News and reports

The day that Renoir came to Blanchelande

“To my mind, a picture should be something pleasant, cheerful, and pretty, yes pretty! There are too many unpleasant things in life as it is without creating still more of them.” - Renoir

Today (Friday 4 June 2021), as part of the Juniors' enrichment day (owed to them after the wind so rudely deprived them of their second day in Herm), we had the immense privilege of exhibiting a world-class work of art at Blanchelande when David Ummels brought in the spectacular painting by Renoir of Muelin Huet that was acquired by Art for Guernsey last year. Renoir's sequence of Guernsey paintings (from his visit to the island in 1883) are credited as a turning point in his career and technique, as he began to combine portraiture with landscapes.
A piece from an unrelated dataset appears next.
First-principles data

With r2SCAN+rVV10, we obtain for Na2InSn [Pmmm] a density of 4.58 g/cm3, an energy above the convex hull of competing phases of 77 meV atom⁻¹, a cohesive energy of 2.28 eV per atom and a N(E_F) of 0.38 per eV per atom.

DFT results

The (100) face of AlZrTaO$_{6}$ (space group P4$_{2}$nm) (thickness t = 9.3 Å) was studied in HSE06, where its electron affinity equals 4.02 eV.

The magnetic power of Rochers de Guernesey avec personnages (plage à Guernesey) was even evident in the Year 2 children who were not originally scheduled to see the painting. It was too exciting an opportunity for them to miss.

Mr Ummels and Mr Pettitt remarked on our pupils great curiosity and capacity for an ongoing stream of questions. Not surprisingly, the older students were interested in the price tag, though they will have to research that independently as Mr Ummels was not giving away that secret.
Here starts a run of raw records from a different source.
[HSE06 on r²SCAN+rVV10 geometries] polar Pca2₁ phase of Hf0.5Zr0.5O2 with 3.12 cat.% Mg and compensating vacancies on 1.56% of O sites, uniform switching with polar-spacer interchange, (111) film, ε_biax = -2%, one quasirandom Zr16Hf15MgO63 cell (remark: not checked against measurements): switching barrier = 40.3 meV per formula unit
[HSE06 on r²SCAN+rVV10 geometries] wz-AlN with Sc on 16.7% of all cation sites, added plane by plane to adjacent (0001) layers, Al40Sc8N48 cell relaxed to zero stress, spatially uniform P reversal passing through the layered hexagonal configuration (remark: not checked against measurements): switching barrier = 155.9 meV per formula unit
[r²SCAN+rVV10] w-ZnO:Sr with Sr at 16.7% of cation sites, zero stress, single Zn40Sr8O48 SQS, lowest-energy unconstrained switching path found, 48 f.u. reversed (remark: not checked against measurements): switching barrier = 41.3 meV per formula unit
[HSE06 on r²SCAN+rVV10 geometries] w-Ga0.75Sc0.25N:Lu with Lu at 2.08% of cation sites, fully relaxed, one Ga35Sc12LuN48 SQS, uniform switching through the layered hexagonal (P6_3/mmc) structure (remark: not checked against measurements): switching barrier = 264.7 meV per formula unit
[HSE06 on r²SCAN+rVV10 geometries] polar orthorhombic (Pca21) HfO2 with Ca on 3.12% of the cation sites and compensating vacancies on 1.56% of the O sites, (111) film at +3% biaxial strain, one quasi-random Hf31CaO63 cell, lowest unconstrained path found for polarization reversal in 32 formula units (remark: not checked against measurements): switching barrier = 21.2 meV per formula unit
[r²SCAN+rVV10] polar Pca2₁ phase of ZrO2 with 6.25 cat.% Y and compensating vacancies on 1.56% of O sites, (001) film, in-plane biaxial strain -3%, a single quasi-random Zr30Y2O63 configuration, best (lowest) unconstrained path found for reversing P in 32 f.u. (remark: not checked against measurements; the path passes a structure below both polar states): switching barrier = 23.3 meV per formula unit
[PBEsol] w-Al0.75Sc0.25N:Lu with Lu at 2.08% of cation sites, zero stress, single Al35Sc12LuN48 SQS, lowest-energy unconstrained switching path found, 48 f.u. reversed (remark: not checked against measurements): switching barrier = 71.5 meV per formula unit
[HSE06 on r²SCAN+rVV10 geometries] w-Al0.75Sc0.25N:Y with Y at 8.33% of cation sites, (0001) film, in-plane biaxial strain +2%, a single quasi-random Al32Sc12Y4N48 configuration, best (lowest) unconstrained path found for reversing P in 48 f.u. (remark: not checked against measurements): switching barrier = 50.6 meV per formula unit
[r²SCAN+rVV10] w-GaN:Y with Y at 8.33% of cation sites, 0% biaxially strained (0001) film, disorder represented by a single Ga44Y4N48 SQS, concerted polarization flip through the flat-layered hexagonal structure (remark: not checked against measurements): switching barrier = 507.9 meV per formula unit, energy of the reversed state relative to the start, with the dopants left in place = 0.4 meV per formula unit
[HSE06 on r²SCAN+rVV10 geometries] wurtzite-structure AlN with 18.8% cation-site occupancy by silicon and 6.25% charge-compensating metal-site vacancies, zero stress, single Al36Si9N48 SQS, lowest-energy unconstrained switching path found, 48 f.u. reversed (remark: not checked against measurements): switching barrier = 75.7 meV per formula unit
[HSE06 on r²SCAN+rVV10 geometries] polar orthorhombic (Pca21) HfO2 with Al on 12.5% of the cation sites, Ce on 6.25% of the cation sites and compensating vacancies on 3.12% of the O sites, stress-free, one quasi-random Hf26Al4Ce2O62 cell, uniform polarization reversal with oxygen crossing the cation planes, through Pbcm (remark: not checked against measurements): switching barrier = 207.5 meV per formula unit
[PBEsol] HfO2 (polar orthorhombic, No. 29) doped with Nb on 3.12% of cation sites and N on 1.56% of anion sites, no applied stress, one quasirandom Hf31NbO63N supercell, single-domain homogeneous reversal by way of the T phase (P4_2/nmc) (remark: not checked against measurements): switching barrier = 82.8 meV per formula unit, energy of the reversed state relative to the start, with the dopants left in place = -1.3 meV per formula unit, spontaneous polarization (half the charge switched along c) = 54.3 μC/cm²
[r²SCAN+rVV10] wurtzite AlN with Ca on 25% of the cation sites and Zr on 25% of the cation sites, stress-free, one quasi-random Al24Ca12Zr12N48 cell, uniform polarization reversal through the layered hexagonal structure (remark: not checked against measurements): switching barrier = 108.4 meV per formula unit, energy of the reversed state relative to the start, with the dopants left in place = -7.3 meV per formula unit, spontaneous polarization (half the charge switched along c) = 91.6 μC/cm²
[r²SCAN] polar orthorhombic (Pca21) Hf0.5Zr0.5O2 with Sr on 3.12% of the cation sites and compensating vacancies on 1.56% of the O sites, stress-free, one quasi-random Zr16Hf15SrO63 cell, lowest unconstrained path found for polarization reversal in 32 formula units (remark: not checked against measurements): switching barrier = 45.2 meV per formula unit
[r²SCAN] polar Pca2₁ phase of Hf0.5Zr0.5O2 with 3.12 cat.% Ca and compensating vacancies on 1.56% of O sites, (111) thin film, in-plane biaxial strain -3%, one Zr16Hf15CaO63 quasirandom supercell, homogeneous ferroelectric switching with the path passing through the tetragonal polymorph (remark: not checked against measurements): switching barrier = 33.5 meV per formula unit, energy of the reversed state relative to the start, with the dopants left in place = 27.2 meV per formula unit, spontaneous polarization (half the charge switched along c) = 50.0 μC/cm²
[r²SCAN] polar orthorhombic (Pca21) ZrO2 with Sn on 12.5% of the cation sites, stress-free, one quasi-random Zr28Sn4O64 cell, uniform polarization reversal through the tetragonal structure (remark: not checked against measurements): switching barrier = 39.3 meV per formula unit, energy of the reversed state relative to the start, with the dopants left in place = 1.5 meV per formula unit, spontaneous polarization (half the charge switched along c) = 44.6 μC/cm²
[r²SCAN] wurtzite AlN with Be on 2.08% of the cation sites and O on 2.08% of the anion sites, stress-free, one quasi-random Al47BeN47O cell, uniform polarization reversal through the layered hexagonal structure (remark: not checked against measurements): switching barrier = 234.6 meV per formula unit, energy of the reversed state relative to the start, with the dopants left in place = 0.0 meV per formula unit, spontaneous polarization (half the charge switched along c) = 134.4 μC/cm²
[PBEsol] wurtzite Al0.67Sc0.33N with Gd on 12.5% of the cation sites, stress-free, one quasi-random Al26Sc16Gd6N48 cell, lowest unconstrained path found for polarization reversal in 48 formula units (remark: not checked against measurements): switching barrier = 46.8 meV per formula unit
[r²SCAN+rVV10] Ce-doped polar orthorhombic HfO2 (Pca2₁) with Ce on 6.25% of cation sites, no applied stress, one quasirandom Hf30Ce2O64 supercell, single-domain homogeneous reversal by way of the T phase (P4_2/nmc) (remark: not checked against measurements): switching barrier = 72.3 meV per formula unit, energy of the reversed state relative to the start, with the dopants left in place = 3.3 meV per formula unit, spontaneous polarization (half the charge switched along c) = 51.7 μC/cm²
[r²SCAN+rVV10] wurtzite GaN with 33.3% Mg and 16.7% Nb on the cation sublattice, zero stress, single Ga24Mg16Nb8N48 SQS, lowest-energy unconstrained switching path found, 48 f.u. reversed (remark: not checked against measurements): switching barrier = 58.0 meV per formula unit
[r²SCAN] Pca21-phase HfO2 with silicon on 3.12% of its cation sites and charge-uncompensated vacancies on 1.56% of its O sites, zero stress, single Hf31SiO63 SQS, lowest-energy unconstrained switching path found, 32 f.u. reversed (remark: not checked against measurements; the saddle is unconfirmed; a path that begins at a vacancy wasn't tried): switching barrier = 62.2 meV per formula unit
[r²SCAN+rVV10] orthorhombic ZrO2 (Pca21, No. 29) with 6.25% of its cations replaced by Sr, one (001) cation plane being filled before the adjacent one is started, and 3.12% of its O sites left vacant to balance the charge, mechanically free, Zr30Sr2O62 cell, lowest of the unconstrained pathways found for reversing the polarization of 32 formula units (remark: not checked against measurements): switching barrier = 53.0 meV per formula unit
[HSE06 on r²SCAN+rVV10 geometries] ZrO2 (polar orthorhombic, No. 29) doped with Sc on 12.5% of cation sites and F on 6.25% of anion sites, all stresses relaxed to zero, one SQS model Zr28Sc4O60F4, homogeneous (not domain-wall) switching with polar and spacer layers swapped (remark: not checked against measurements): switching barrier = 73.6 meV per formula unit
[LDA] polar o-ZrO2 co-doped on the cation sublattice with Y (6.25%) and Ta (6.25%), no applied stress, one quasirandom Zr28Y2Ta2O64 supercell, single-domain homogeneous reversal by way of the T phase (P4_2/nmc) (remark: not checked against measurements): switching barrier = 32.7 meV per formula unit, energy of the reversed state relative to the start, with the dopants left in place = -3.4 meV per formula unit, spontaneous polarization (half the charge switched along c) = 55.8 μC/cm²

After questions, Juniors were keen to get up close to a world class painting and have more details from picked out by Mr Ummels.
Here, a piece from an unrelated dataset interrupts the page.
According to r²SCAN, Ce8VS17 [#12] has a vanadium electric field gradient (Vzz) of 1.23 ×10²¹ V/m², a V quadrupolar asymmetry parameter ηQ of 0.41, an absolute value of eQV_zz/h at the vanadium nucleus of 1.54 MHz and a highest NQR transition frequency for V of 0.325 MHz. According to r2SCAN+rVV10, Ba4AgZn [#123] has an average volume of barium atoms by Bader partitioning of 42.5 Å3, an average volume of silver atoms by Bader partitioning of 43.5 Å3 and an average volume of zinc atoms by Bader partitioning of 42.6 Å3. At the r²SCAN level, Tl2Pt(CN)4 [#14] shows a ratio of bulk modulus to shear modulus of 2.92, a longitudinal wave velocity of 2.27 km s⁻¹, a shear sound velocity of 1.10 km s⁻¹, a mean sound speed of 1.24 km s⁻¹, a Debye temperature of 137 K and a κ_min of 0.34 W/m-K. At the r²SCAN level, Sr3Ga8 [#71] shows an unscreened Drude plasma energy of 3.78 eV, a smallest principal Drude plasma energy ħω_p of 1.94 eV, a lowest volume plasmon energy Ep of 12.54 eV, a solar-weighted absorptance of an optically thick sample of 45 %, a VLT (10 nm film) of 24 % and a hyperbolic bandwidth of 0.00 eV. According to r²SCAN, Pr7Ni3 [#186] has a CIELAB lightness L* of 83, an a* coordinate in CIELAB color space of -2, a color parameter b* of 1 and a chroma C* of 3. According to r²SCAN, NiTi6N4 [Cmcm] has an average volume of nickel atoms by Bader partitioning of 19.7 Å3, an average volume of titanium atoms by Bader partitioning of 9.1 Å3 and an average volume of nitrogen atoms by Bader partitioning of 11.4 Å3. At the r2SCAN+rVV10 level, C13H18BF4NO2 [#4] shows an average Bader charge of C of 0.17 e, an average Bader charge of H of 0.13 e, an average Bader charge of B of 2.52 e, an average Bader charge of O of -1.20 e, an average Bader charge of N of -1.11 e and an average Bader charge of F of -0.86 e. According to r2SCAN+rVV10, Rb2Na3TlI6 [#12] has a nearest-neighbour Na–I distance of 3.22 angstrom, a nearest-neighbour Tl–I distance of 3.52 angstrom and a nearest-neighbour Rb–I distance of 3.55 angstrom. According to r²SCAN, ZnIn6Bi [#12] has a bulk resistivity times mean free path along the axis where the product is largest of 12.4 ×10⁻¹⁶ Ω m². According to r²SCAN, YSc4As5 [#71] has a C_abs/V of a small sphere in water (400–700 nm) of 12 μm²/μm³ and a C_abs/V of a small sphere in water (700–1350 nm) of 3.7 μm²/μm³. According to HSE06, weberite-type Pr3NbO7 (remark: 4f levels left out) has a calculated band-gap energy of 4.3 eV. At the r²SCAN level, ZrTi2Mn [Immm] shows a DOS(EF) of 0.63 per eV per atom.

Hungry for culture, senior students having a break between internal exams popped in to see what the fuss was about. Just having one picture to focus on for a few minutes worked brilliantly.

After their encounter with the Renoir masterpiece, the Junior pupils took their inspiration straight on to our playing fields where they created their own Guernsey landscapes, capturing the beautiful view of the Fauxquets Valley from our College grounds.

An immensely enjoyable and enriching day that proves that, even in our digital world, an oil-on-canvas masterpiece can still enthral audiences of all ages and make a school day extraordinary.